| Selected extract |
My early childhood was idyllic in many respects – I spent my early years living with my parents and extended family on a large piece of property in Germany that had been in my family for nearly a hundred years situated in a village my family had inhabited for eons. The land had been farmed for generations and, at one point, we even had our own mill. Our family was well-known in the region and had a certain level of respect and status.

Despite the changes modernity brought with it, we still had crops and animals, including the pigs my great-uncle butchered for the family restaurant that sat at the front of the property and the rows of apple trees that were transformed into apfelsaft and apfelwein. We also had large deciduous trees that provided shade and shelter, allowing me to imagine I existed among the fairies and gnomes common to German lore and culture. As a young girl of three, I was free to roam far and wide on the family property since I could never go too far without being under the watchful eyes of one family member or another. This was normal and natural – there was nothing to fear in this small village, surrounded by those that loved and cherished me.

And in those moments of adventure, the sense of freedom creating a sense of expansiveness in my chest, I might find myself enjoying a flower or watching the clouds pass when, seemingly out of thin air, my great-uncle, the butcher, would appear from behind a door or around a corner holding a long knife and wearing a soiled apron, the remnants of our pigs.

“Gib mir Einen Kuss,” he’d demand waving the blade of knife subtly, sending a clear message.

I didn’t want to kiss this man. I felt scared to kiss this man. I didn’t know why I should be expected to kiss this man.

I can’t recall how these stand-offs would end. I imagine a relative or another would enter the picture and he would skulk away. I don’t know if they know how he had terrorized me because these run-ins, run-ins that may have only lasted from a few seconds to several minutes but that felt like ages, happened several times over a period of a few years and left me traumatized. Each time, he seemed to disappear as quietly and undetected to those that saved me, as he had appeared to me. I sometimes wonder if they knew the full extent of those encounters and how deeply scarring it was. After all, as a girl between the ages of 3 – 5, I wasn’t able to communicate my feelings. It was beyond my capabilities at the time, but those unspoken feelings settled deep into my being.

I do recall my mother telling me how angry my father had been to hear of my great-uncle’s threats and how he had verbally threatened him to stop. And I recall hearing family members talking about him as being silly, how his sense of humor was over-the-top at times, how we was nothing to really worry about. He would never really use his knife to steal a kiss from an innocent babe. After all, every family has a silly uncle, right?

As a teenager, I learned my great-uncle was the same man that told my mother not to say anything when a local hunter attacked her. She was walking home when he pulled her into the fields to rape her. When my mom freed herself and fled home, my great-uncle was the first person she ran into. Visibility shaken and tearful, she was told that the hunter was one of the best customers to dine at our family restaurant, a man who brought in dozens of his rowdy and raucous hunting buddies who liked to pound mugs of beer. They’d rack up huge bills thanks to their expensive drinking habit and calling him out on his attack would mean lost business. And that’s a valid concern, right?

While his attempts at playing the knife-wielding kissing bandit ended eventually, my fear of him never waned. I recall hiding behind my grandfather and hanging on to the back of his shirt as we’d walk past him on our way to visit my great-grandmother who lived in the apartment above the family restaurant. This continued well into my teen years.

| Work task |
Please list every individual relative of the narrator whom the account of a childhood in a German village identifies by a specific family relationship, naming each relationship once and leaving out general words such as "parents" or "family member".

| Data below |
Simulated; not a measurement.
{"formula": "GaTa4Te6Se2", "space_group": "Imm2", "property": "refractive index and optical absorption", "method": {"name": "r²SCAN+rVV10 by independent particles, moved to HSE06's gap, without excitons, local fields, phonons or spin–orbit coupling", "program": "dft", "known_error": "We have no test on magnets, and in our tests on 54 other crystals with direct gaps over 1.2 eV, it missed the refractive index measured below the gap by 3% on average."}, "notes": ["Spin–orbit coupling, which is left out, may change the gap and this spectrum.", "The onsets share the error of HSE06's gap. We have no test on such magnets, and in our tests on 44 magnetic insulators of 3d metals HSE06 missed the measured gap by 0.7 eV on average.", "Coordinates of k are in the reciprocal axes of the conventional cell.", "The remaining notes are on the crystal's structure and ground state.", "r²SCAN+rVV10 can choose the wrong magnetic order, or give one to a crystal that really has none."], "caution": "Some of these results are doubtful; see the notes after them.", "values": {"refractive_index_at_long_wavelengths": 3.78, "electronic_permittivity": 14.3, "refractive_index_at_589_nm": 3.37, "refractive_index_at_589_nm_by_polarisation": {"along a": 3.49, "along b": 3.0, "along c": 3.6}, "birefringence_at_long_wavelengths": 0.164, "birefringence_at_589_nm": 0.602, "abbe_number": null, "onset_of_direct_absorption_at_1_per_μm_eV": 1.04, "onset_above_band_gap_eV": 0.45, "onset_of_direct_absorption_at_10_per_μm_eV": 1.18, "direct_absorption_at_589_nm_per_μm": 22, "efficiency_of_an_ideal_solar_cell_0.5_μm_thick_by_direct_absorption_percent": 15.6}, "structure": {"cell": {"a": 7.722, "b": 7.903, "c": 10.95}, "sites": [["Ga", "2a", 0, 0, 0], ["Ta", "4c", 0.1861, 0, 0.4151], ["Ta", "4d", 0, 0.2105, 0.6064], ["Te", "4c", 0.2664, 0, 0.1462], ["Te", "4c", 0.2688, 0, 0.6584], ["Te", "4d", 0, 0.2794, 0.8752], ["Se", "4d", 0, 0.2629, 0.3806]], "relaxed_in": "r²SCAN+rVV10", "starting_structure": "a calculated one from the Materials Project"}, "ground_state": {"method": "r²SCAN+rVV10", "program": "dft", "energy_above_hull_meV_per_atom": 0, "magnetic_order": "ferromagnetic", "kind_of_order_is_decided_in_this_method": false}, "notes_on_the_results": {"notes": ["Every transition is moved up by 0.41 eV, which makes the least direct gap 0.62 eV, as in HSE06. The band gap in HSE06 is 0.59 eV, and without phonons nothing is absorbed between the two.", "The transition across r²SCAN+rVV10's least direct gap, at the zone-boundary point k = (0, 0, 1), is weak: its Kane energy 2|p|²/m is 0.05 eV, as a mean over polarisations (0.00 along a, 0.15 along b and 0.00 along c). The first transition at that point whose mean Kane energy is 1 eV or more lies 1.16 eV higher.", "Direct absorption that is under 1 per μm, but can still matter in a thick piece, begins at the least direct gap of 0.62 eV.", "Some polarisation reaches 1 per μm at 0.63 eV, and at 1.06 eV all of them do, a spread of 0.42 eV. By axis, it is first reached at 1.06 eV along a, 0.63 eV along b and 1.03 eV along c. In between, the strongest absorption falls back to 1.2 per μm, at 1.00 eV.", "Up to 8 eV, the mean ε₂, smoothed by 0.1 eV, has peaks of 11 at 1.8 eV, 13 at 4.7 eV and 14 at 5.7 eV.", "Light of 589 nm lies above the direct gap, so the index there is the real part of a complex one, which we haven't tested and which can change fast with the wavelength. The mean index doesn't rise from 656 nm to 486, where it is 3.36 and 3.32, so it has no Abbe number.", "Sunlight (AM1.5G) offers 62.9 mA/cm² above the band gap of 0.59 eV, of which a film 500 nm thick on a mirror, with no reflection at its front, absorbs 53.7. With only the radiative loss of a perfect absorber with that gap, a film's efficiency would be 15.6%. That is as uncertain as the absorption near the edge.", "The shift exceeds the gap that it corrects, so the strength of the absorption near the edge is uncertain. Where that absorption is strong, the index is uncertain too, even at long wavelengths. In a magnet one shift for all transitions is crude, and those within an ion's own shell, which colour many such crystals, are missing. If p, d or f levels of Te form a band edge, spin–orbit coupling mixes them, which can brighten a weak or forbidden transition, though not one that parity forbids, and can shrink the spread between polarisations.", "HSE06 can hold up moments and open a false gap in a compound of a 4d or 5d metal that is really a metal, as many ruthenates and molybdates are.", "The remaining notes are on the crystal's structure and ground state.", "The magnetic order is undecided, since the lowest states are too close to rank with confidence.", "The gap depends on the order: in r²SCAN+rVV10 and on the same k-points, another state, with opposed spins and no net moment, has a gap that is 0.10 eV wider.", "In r²SCAN+rVV10, a gap as narrow as this crystal's is often half the real one, or less."]}, "run_times": {"this_property": ["HSE06 single point with band energies, 2 runs (13 atoms, 3×3×3 k-mesh, spin-polarised): 80 s (bands at 7 k-points) and 81 s (bands at 4 k-points) on 16 vCPUs (AMD EPYC).", "PBEsol+U single point, 2 runs (13 atoms, 2×2×2 k-mesh, spin-polarised): 22 to 93 s each on 4 vCPUs (AMD EPYC).", "HSE06 single point (13 atoms, 3×3×3 k-mesh, spin-polarised): 59 s on 16 vCPUs (AMD EPYC).", "r²SCAN+rVV10 single point with independent-particle optics (13 atoms, 128 k-points, 178 bands, k·p interpolation between the k-points, spin-polarised): 84 s on 16 vCPUs (AMD EPYC).", "r²SCAN+rVV10 single point with independent-particle optics (13 atoms, 128 k-points, 1 k-point for the optics, 37 empty bands, spin-polarised): 53 s on 16 vCPUs (AMD EPYC).", "Together these used 1.7 vCPU-hours."]}}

| Task result |
- Great-uncle
- Mother
- Father
- Grandfather
- Great-grandmother